Sunday, August 28, 2011

IN THE VACUUM



In all the vacuous nature of space, there exists us, and we struggle to make sense of what we are, and whether that's important and whether we're important. We want to be, but in the back of our minds, there's always something that generates fear in being too important. It's possible that we don't want others to be too dependent on us, or that without us others might fail. We want people to like us, but we want them to like us for the right reasons.

In my experiences, some of the most miserable people I've met have been rich. They're 'burdened' with the cars, the lifestyle, the opinions of how the money was made, and the change in disposition when meeting people for the first time, even though those people 'knew' of you before you even met. Want becomes the norm in conversations, rather than ideals. And the truth is, our very definitions change, and we realize that rich becomes a relative term. Paraphrasing Steve Jobs, the goal is not to be the richest man in the graveyard, but rather to wake up every morning knowing that you made some kind of positive change in the world and for the people around us.

Did you ever notice the difference in your thoughts in college, when you had nothing, and the thoughts you have today? Do you love, hate, inquire the same way? Are you passionate like you were then? Are you the same you?

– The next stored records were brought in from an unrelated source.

formula  symmetry  functional  elastic constant C12 [GPa]
Ta6Ga3Co2P  Pnnm  ML-r2SCAN  136
trigonal Al₄Fe₈CO₃  #164  ML-r2SCAN  101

PtCuAu14 (Amm2), (001) surface by ML-DFT (r2SCAN) => adsorption energy of H$_2$O calculated with the r²SCAN functional -0.33 eV
GdSi in contact with ZnO(000$\bar{1}$) by ML-DFT (r2SCAN) => areal energy density of the interface -4.19 J/m^2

- Ag1 Ga1 Se4 Zn2 (I-42m): ML-r2SCAN m_h* (ab plane) 0.8 mₑ
- Cd1 In1 Sb1 Te1 (R3m): ML-r²SCAN+rVV10 m_h* (ab plane) 0.3 mₑ
- F5 Ga1 Rb2 (P4/mmm): ML-r2SCAN m_h* (ab plane) 7 mₑ
- Mn1 O8 Te2 (R3): ML-r²SCAN+U m_h* (ab plane) 12 mₑ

## PdS (101)/Ar (110) heterointerface
ML-r²SCAN+rVV10 with HSE06 band edges results
valence band offset ΔE_v (positive if lower in Ar): 5.05 eV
Output of a DFT surrogate:

crystal, theory, Gibbs energy of GB segregation [eV]
Bi in Rh at 900 K, ML-DFT (r2SCAN), -0.91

Neural-network predictions for materials that may not exist (not simulated directly).

We ran ML-r2SCAN+rVV10 on a GaSiCN(013) slab [I212121] and found that its VBM depth below vacuum is 5.31 eV.

When a Th3CeO8(101) slab [Pmmm] is calculated with ML-r2SCAN+rVV10, the VBM depth below vacuum is 6.11 eV.

When the (110) surface of Ti3MoN6 [Cmc21] is calculated with ML-r2SCAN, the VBM depth below vacuum is 5.97 eV.

We ran ML-r2SCAN on an Au2BaP4(103) slab [Fddd] and found that its VBM depth below vacuum is 4.23 eV.

We ran ML-r2SCAN on a ZrCa4N4(-113) slab [P-1] and found that its VBM depth below vacuum is 2.52 eV.

We ran ML-r2SCAN on the (0001) surface of CsScMo2O8 [P-3m1] and found that its VBM depth below vacuum is 6.59 eV.

When a Lu2Ca2LiH11(010) slab [P-1] is calculated with ML-r2SCAN, the VBM depth below vacuum is 5.06 eV.

We ran ML-r2SCAN on the (011) facet of magnesium arsenate (Mg3(AsO4)2) [P21/c] and found that its VBM depth below vacuum is 7.74 eV.

We ran ML-r2SCAN on the (101) facet of lead sulfide (PbS) [P42/mmc] and found that its VBM depth below vacuum is 4.68 eV.

We ran ML-r2SCAN+rVV10 on the (100) surface of KRb7Ta24O48 [C2/m] and found that its VBM depth below vacuum is 2.31 eV.

When an YAgSe2(10-11) slab [R-3m] is calculated with ML-r2SCAN, the VBM depth below vacuum is 5.53 eV.

We ran ML-r2SCAN on a Ni2SrN2(100) slab [I41/amd] and found that its VBM depth below vacuum is 3.28 eV.

We ran ML-r2SCAN on a ZnNa4SeS2(001) slab [P-1] and found that its VBM depth below vacuum is 4.31 eV.

We ran ML-r2SCAN on an Al2CuNaS4(010) slab [Pmn21] and found that its VBM depth below vacuum is 4.56 eV.

When a HgAg3Zn2V3O12(011) slab [P21] is calculated with ML-r2SCAN, the VBM depth below vacuum is 6.32 eV.

We ran ML-r2SCAN+rVV10 on an IrZnSbTeS2(101) slab [P21] and found that its VBM depth below vacuum is 5.14 eV.

We ran ML-r2SCAN on the (0001) surface of GaSiAs [R3m] and found that its VBM depth below vacuum is 4.87 eV.

We ran ML-r2SCAN+U on a V4Co3Mg3O16(01-12) slab [R32] and found that its VBM depth below vacuum is 6.81 eV.

We ran ML-r2SCAN on the (11-20) surface of BaSr3Ca2Si2S6O4 [R3] and found that its VBM depth below vacuum is 4.46 eV.

We ran ML-r2SCAN on a CrCsTeO6(2-1-12) slab [P312] and found that its VBM depth below vacuum is 5.46 eV.

When a MnLi4H5(101) slab [I4/m] is calculated with ML-r2SCAN, the VBM depth below vacuum is 2.86 eV.

When the (001) surface of KBe4Sb3 [P4/mmm] is calculated with ML-r2SCAN, the VBM depth below vacuum is 1.55 eV.

We ran ML-r2SCAN+rVV10 on the (110) surface of Rb4HfTe4 [P42/nmc] and found that its VBM depth below vacuum is 4.34 eV.

We ran ML-r2SCAN on the (123) facet of magnesium metaborate (MgB2O4) [I-4] and found that its VBM depth below vacuum is 7.14 eV.

We ran ML-r2SCAN on a PtPbS(210) slab [P213] and found that its VBM depth below vacuum is 4.62 eV.

We ran ML-r2SCAN+rVV10 on a Sr2SiSe4(001) slab [Pnma] and found that its VBM depth below vacuum is 5.05 eV.

When a CePbS3(11-20) slab [P63cm] is calculated with ML-r2SCAN, the VBM depth below vacuum is 5.43 eV.

When the (001) surface of Ag2MgHfTe4 [I-42m] is calculated with ML-r2SCAN, the VBM depth below vacuum is 5.74 eV.

We ran ML-r2SCAN on the (110) facet of lutetium stannate (Lu2Sn2O7) [Fd-3m] and found that its VBM depth below vacuum is 5.39 eV.

When a Mn7Y8CaO20(101) slab [C2/m] is calculated with ML-r2SCAN+U, the VBM depth below vacuum is 4.04 eV.

We ran ML-r2SCAN+rVV10 on a SbTeRu(20-1) slab [C2/m] and found that its VBM depth below vacuum is 4.79 eV.

We ran ML-r2SCAN+U on a Mg2Na9KBF17(021) slab [P2] and found that its VBM depth below vacuum is 6.72 eV.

Of course not. The only constant in the universe is change. And when we change from poor to rich, the world around us changes as well. Commonalities change, because you become not so common, though you still breath and cry and touch and taste. But it's still not the same.

And if you are one of the few that has a great idea, or many great ideas and can communicate them effectively to others, and organize the effort with deliberate passion you may find yourself in the situation of leaving your cocoon, and becoming a butterfly. This transfiguration is as much the purpose of life for you as it is the butterfly, yet many fear it because it is change.

And the questions we leave behind in the process are as important as they always were. Will I be a good person? Will I help others? One can often be so caught up in the change that we stop asking the questions, and this is where the misery begins.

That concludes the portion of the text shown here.